A Director shall refrain from considering or voting on any issue in which the Director, any immediate Family Member or any Business Associate has a Financial Interest.
Procedures for Disclosing and Resolving Conflicts:
Where a Director, other than the Chair of the Board (the Chair), has a disclosure concerning a Financial Interest or any actual or possible conflict of interest or other violation of this Policy, that information must be disclosed in a written report submitted in a timely manner to the Chair on behalf of the Board. The report shall fully disclose the nature of the Director’s interest in the matter along with any information that the Chair requests or may need to aid in the consideration of the Director’s interest.
The Chair, when appropriate, will make the necessary investigation to determine if the conflict or violation can be resolved. At his or her discretion, the Chair may consult with other Board members, FHLB staff or FHLB counsel to assist in making such determination. Until the conflict or violation is resolved, the Chair will ensure that the affected Director takes no part in the consideration of or voting on any matter before the Board for which a possible conflict exists.
When the Chair has a disclosure concerning an actual or possible conflict of his or her own interest or other violation of this Policy, that information must be submitted to the Vice Chair, who will make the necessary investigation and determinations (as provided above) to resolve the matter. If the matter is not resolved, the Vice Chair will preside over the consideration and voting of any issues for which a conflict for the Chair may exist.
7. Compliance and enforcement
This Policy will be given to each Director every year and is incorporated by reference in the Finance Agency’s annual Director’s eligibility certification process.
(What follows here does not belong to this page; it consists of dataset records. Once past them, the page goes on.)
ML estimates for possibly hypothetical materials.

* silver bismuth selenide Ag5BiSe4 (space group Immm), Ag-on-Se antisite: an ML model of the study of a defect (r2SCAN, against HSE06's band edges) (remark: further charges may be stable) defect formation energy at mid-gap under the most favorable growth conditions 0.98 eV
* titanium cobalt silicide TiCo2Si2 (space group I4/mmm), (001) slab: ML-RPBE hydrogen adsorption energy calculated with the RPBE functional -0.23 eV
* strontium molybdenum fluoride SrMoF6 (space group P-1): ML-HSE ε_∞ 2.39
* Zr2GeN4 (space group Fd-3m): ML-r2SCAN+rVV10 shear modulus G 131 GPa
* cesium rhenium oxide CsReO4 (space group I41/a): ML-r²SCAN ε_∞ 2.54
* SrPt3O7 (space group P63): ML-r²SCAN formation enthalpy -1.11 eV/atom
* strontium aluminum oxide Sr3Al4O9 (space group P-1): ML-r2SCAN0 ε_∞ 2.60
* lithium cobalt sulfide LiCo2S4 (space group Cmmm): ML-r²SCAN bulk modulus B_0 69 GPa
* lanthanum copper oxide LaCu3O6 (space group P21/c), vacancy-mediated Cu self-diffusion, ion charge: 3, path: the easiest: ML-r2SCAN on a learned potential's paths E_m 1.53 eV
* intermetallic La2Ni9Al16 (space group Immm): ML-r²SCAN ħω_p 3.48 eV
* HfZr3C4 (space group Pm-3m), C and Hf on each other's sites, charge: 0: ML-r²SCAN close anti-site pair energy 13.24 eV
* MnSbS3 (space group C2/m), neutral Mn vacancy, Mn-rich: ML-r2SCAN+rVV10 formation energy 2.90 eV
* In0.875Al0.125As0.5625P0.4375/InAs, pseudomorphic on InP(001): ML-HSE06 with spin–orbit coupling (remark: this method failed a lab check) valence band offset (In0.875Al0.125As0.5625P0.4375 relative to InAs) -0.34 eV
* intermetallic MoZn3 (space group Pm-3m), (211) slab: ML-r²SCAN E_ad of O using r²SCAN -1.10 eV
* amorphous Cr86Al14 oxide: ML-r2SCAN with HSE06's shift (remark: a learned potential made the glass; this method failed a lab check) estimated Tauc optical gap 3.77 eV
* Ti3In2N (space group R3m), (01-12) surface: ML-r²SCAN surface formation energy 1.38 J m⁻²
* KBr(110) (rock salt structure) covered by CuZn(110): ML-r2SCAN+rVV10 with HSE06 band edges Schottky barrier Φ_n 2.64 eV
* SrB2C2 (space group I4/mcm), interstitial Sr, in the growth limit that most favours this defect: ML-r2SCAN with HSE06 band edges (remark: further charges may be stable) E_form (E_F at midgap) 3.59 eV
* rubidium sodium beryllium oxide Rb2Na4Be2O5 (space group P42/mnm), Rb vacancy, in the growth limit that most favours this defect: ML-r2SCAN with HSE06 band edges (remark: further charges may be stable) E_form (E_F at midgap) 0.10 eV
* C4H2KN3O (space group P21/c): ML-G0W0 with spin-orbit coupling estimated electronic band gap 6.43 eV
* V(110)/monolayer h-BN: ML-r2SCAN+rVV10 work of separation without relaxation 1.57 J m⁻²
* MnPuDyS2O9 (space group P1): ML-r²SCAN (remark: without LO-TO splitting) highest optical phonon frequency at Γ 1065 cm^-1
* Sr2MgB2O6 (space group C2/m), 300 K: ML-r²SCAN lattice contribution to thermal conductivity in the isotopically pure limit 4.7 W/(m·K)
* Bi2GaInY4S12 (space group P21/m): ML-r2SCAN and r2SCAN+rVV10 ε_∞ 7.23
* thortveitite-type In2Si2O7, neutral Si vacancy, Si-rich: ML-r²SCAN formation energy 14.13 eV
* a-Sb37As19Se44: ML-r²SCAN (remark: a learned potential made the glass) total dielectric constant (electronic + ionic) 26.0
* double-layer MnCoTe4: ML-r2SCAN+rVV10 (remark: this method failed a lab check) work of separation W_sep 0.512 J m⁻²
* VNbNp2Ac5S15 (space group Pmmm): ML-r2SCAN+rVV10 formation enthalpy -2.10 eV/atom
* HfGeS3 (space group Pnma), at 300 K: ML-r2SCAN+rVV10 lattice contribution to thermal conductivity in the isotopically pure limit 3.7 W/(m·K)
* cobalt ruthenium aluminum silicide CoRuAlSi (space group P4mm): ML-r²SCAN bulk modulus B_0 233 GPa
* ordered IrAl0.2Ga0.8 (space group P4/mmm): ML-r²SCAN ħω_p 4.69 eV
* TlSbS3 (space group C2/m): ML-HSE ε_∞ 7.89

Additionally, each Director must annually certify his or her compliance with the standards established in this Policy. The FHLB will maintain the signed certifications in each Director’s file.
Before signing, a Director may confidentially discuss with the Chair or the President, any situation or circumstances that appears to conflict with the standards identified in the Directors’ Conflict of Interest Policy. The Chair, in consultation with the President, will determine the appropriate action to be taken before the Director signs this certification.
Each Director shall submit to the FHLB’s President (or his designee) an executed Director Questionnaire on or before the FHLB’s February Board meeting of each year. The Director Questionnaire shall require, among other items, that the Director provide a list of relevant Financial Interests. Business Associates, activities and other associations that potentially could involve actual or possible conflicts of interest with an obligation to update such list if changes occur.
As required annually by the Finance Agency, on or before the FHLB’s February Board meeting of each year, each Director shall submit to the FHLB’s President (or his or her designee) an executed Director Eligibility Certification Form to the FHLB.
8. Exception to policy
No exceptions permitted – see Disclosure and Recusal.
8.1 Policy Waiver
Policy will not be waived – see Disclosure and Recusal.
8.2 Policy Violations
Any violation of this policy shall be immediately reported to one of the following FHLB staff: President and Chief Executive Officer, Executive Vice President, Chief Business Officer, Executive Vice President, Chief Financial Officer, Senior Vice President, General Counsel, First Vice President, Human Resources, or directly to the Board Chair or Vice Chair.